And the province has consistently been saying that the money is on the table when needed, and with an election in 2015 for the feds, the year OT will likely be asking for funding and a provincial election in 2018, the year Stage II is scheduled to start construction, you bet your ass we will get the 2/3 needed.

As for the Dominion to Lincoln Fields portion, I'm predicting that in March Baird and Watson will announce a new "compromise", likely a shallow tunnel under the ORP between Dominion and Cleary, raising the price tag by maybe 100 million instead of 400 million. To make up the difference, the City might decide on one new station at Woodroffe instead of the original 2 (Cleary and New Orchard).

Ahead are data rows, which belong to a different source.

N 4.123 9.356 11.328
Mo 2.981 2.506 17.338
Mo 5.728 2.489 17.34
Mo 0.258 2.511 17.375
Mo 2.099 5.073 17.388
Mo 4.807 5.091 17.383
Mo -0.624 12.756 17.373
Mo 2.094 12.763 17.407
Mo 4.815 12.762 17.417
Mo -0.645 5.048 17.468
Mo 1.176 7.623 17.494
Mo 3.909 7.619 17.484
Mo 0.254 10.207 17.453
Mo 2.999 10.229 17.519
Mo 5.719 10.215 17.492
Mo 2.082 1.206 19.626
Mo 1.2 3.771 19.638
Mo 3.922 3.774 19.626
Mo 6.641 3.776 19.619
Mo 2.976 14.069 19.646
Mo 0.274 6.337 19.682
Mo 3.007 6.34 19.664
Mo 5.739 6.335 19.656
Mo -0.66 8.916 19.677
Mo 2.078 8.92 19.694
Mo 4.816 8.911 19.696
Mo -1.58 11.501 19.652
Mo 1.144 11.498 19.662
Mo 3.881 11.501 19.678
Mo 0.26 2.483 21.862
Mo 2.982 2.488 21.877
Mo 5.708 2.482 21.882
Mo 2.092 5.046 21.887
Mo -0.638 5.055 21.89
Mo 4.813 5.055 21.865
Mo 1.18 7.628 21.895
Mo 3.909 7.628 21.897
Mo 0.266 10.218 21.882
Mo 2.994 10.208 21.888
Mo 5.722 10.216 21.902
Mo -0.654 12.786 21.865
Mo 2.084 12.804 21.882
Mo 4.814 12.79 21.886
Mo 2.102 1.184 24.105
Mo 1.192 3.777 24.111
Mo 3.936 3.762 24.126
Mo 6.639 3.789 24.05
Mo 0.268 6.345 24.138
Mo 3.003 6.346 24.139
Mo 5.744 6.345 24.149
Mo -0.662 8.916 24.115
Mo 4.808 8.916 24.143
Mo -1.58 11.521 24.118
Mo 1.158 11.484 24.062
Mo 3.864 11.51 24.134
Mo 2.989 14.068 24.146
Mo 2.065 8.92 24.155
Mo 0.357 2.438 26.231
Mo 3.067 2.576 26.19
Mo 2.113 5.065 26.235
Mo 4.876 5.051 26.211
Mo 2.928 10.215 26.214
Mo 5.694 10.202 26.235
Mo 0.167 10.258 26.234
Mo 4.742 12.689 26.198
Mo -0.634 5.05 26.26
Mo 1.169 7.642 26.258
Mo 3.907 7.631 26.257
Mo 0.6 12.759 26.403
Mo 5.366 15.381 26.403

As for Watson's contribution for phase I, he didn't cut a station from the plan, he only re-routed the tunnel to Queen and moved Rideau Station 2 blocks east under Rideau. And yes, those were prudent moves and have kept the budget in line.
I would be surprised if the compromise impacts the project that much. While the NCC has the negotiating power in a bureaucratic sense (phase 2 needs to cross federal lands), Watson has all the political cards at this point with the imminent federal election where several local Con MPs are vulnerable.

I think the most likely outcome is Baird, along with Galipeau etc, will almost completely shoot down the NCC and assure Ottawa that hey are onboard with the project.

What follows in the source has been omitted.